When it comes to figuring out what happens next with the Canadian dollar, checking the price of oil might be a good guide.
Werner Antweiler, a trade economist and an associate professor at the University of British Columbia, said in a recent interview that the loonie has become a petrocurrency, which hasn’t always been the case in Canada. Antweiler analyzed the tie between oil prices and the Canadian dollar and found that every one dollar increase in the West Texas Intermediate benchmark price for crude oil translates to a nearly half-cent increase in the loonie compared to the U.S. dollar.
If the oil price index hits $100 a barrel, the Canadian dollar should buy about 99.8 U.S. cents, he said. If crude oil prices are at $60 a barrel, the Canadian dollar should be around 83.12 cents.
That matches what’s been happening recently: This week the West Texas benchmark has risen from around $50 to around $57. The Canadian dollar also has rallied this week, rising 3 cents to reach 82 cents compared to the U.S. dollar.
Antweiler said he was quite surprised how much closer oil prices and Canada’s currency are linked than 15 years ago.
“Canada has always had a diversified export economy, but that changed dramatically around 2000,” said Antweiler, who teaches at the Sauder School of Business at UBC.
In some ways, it means that Whatcom County’s economy is influenced by what happens to oil prices, and it’s become apparent in recent years. When gas prices were hovering near $4.50 a gallon a few years ago, the Canadian dollar was around par with the U.S. dollar. Whatcom County residents were paying high prices for gas, but local retailers also were seeing plenty of Canadian shoppers. Now that oil prices are low and prices at the pump are averaging around $2.70 a gallon, the Canadian dollar has weakened, leading to fewer cross-border shoppers in Whatcom County.

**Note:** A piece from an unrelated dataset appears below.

{"formula": "CaMg2Sb2", "sg": "No. 164", "xc": "an optimally tuned hybrid (PBE-based, with a spin-orbit correction)", "calculated smallest vertical gap minus fundamental gap at the optimally tuned hybrid level [eV]": 0.72}
{"formula": "In4AsP3", "sg": "No. 38", "xc": "an optimally tuned hybrid (PBE-based, with a spin-orbit correction)", "calculated smallest vertical gap minus fundamental gap at the optimally tuned hybrid level [eV]": 0.00}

Paying attention to the price of oil is a way to predict what will happen to the Canadian dollar, but local residents also should pay attention to other factors, said Paul Storer, an economics professor at Western Washington University. He notes that sometimes in the short term the loonie goes a different direction than oil prices. One example was earlier this year when the Bank of Canada announced a surprise interest rate cut that lowered the value of the loonie.
The loonie wasn’t always this closely tied to the price of oil. According to Antweiler, energy’s share in Canadian trade was around 5 percent in the 1980s and 1990s. That changed at the turn of the century, as Canadian oil production increased, surpassing its peak production in the mid-1970s. By 2014, energy’s share in Canadian trade had tripled to about 15 percent. When looking at just exports, the energy share in Canadian trade was at 25 percent last year.
Before the recent boom in oil production, other Canadian manufacturing was much more influential on the currency. Making car parts, particularly near Detroit, was very strong in the 1980s and 1990s, but Canadian manufacturing exports suffered when the loonie was strong between 2007 and 2014. With the current weaker Canadian dollar, the manufacturing sector is starting to recover, but the volatility of oil prices could make it difficult because the industry can’t adapt quickly.
“What’s concerning to me is the (Canadian) manufacturing industry is at the mercy of oil prices,” Antweiler said.
The currency’s close ties to oil prices also has created some economic conflicts. A weaker Canadian dollar is generally good news for manufacturers, while it hurts the oil sector. So while some Canadian provinces are seeing economic growth, others are seeing a slowdown.
While being dependent on Canadian cross-border traffic can be risky given the ups and downs of oil prices, Storer said it does help diversify sales for a Whatcom County business. During the years following the global financial meltdown in 2008, Canada’s economy did somewhat better than the U.S., which helped cushion retail sales in Whatcom County.
“I think that Canadian shoppers provide clear benefits to local retailers, but managing the effect of exchange rate volatility is also a challenge,” Storer said.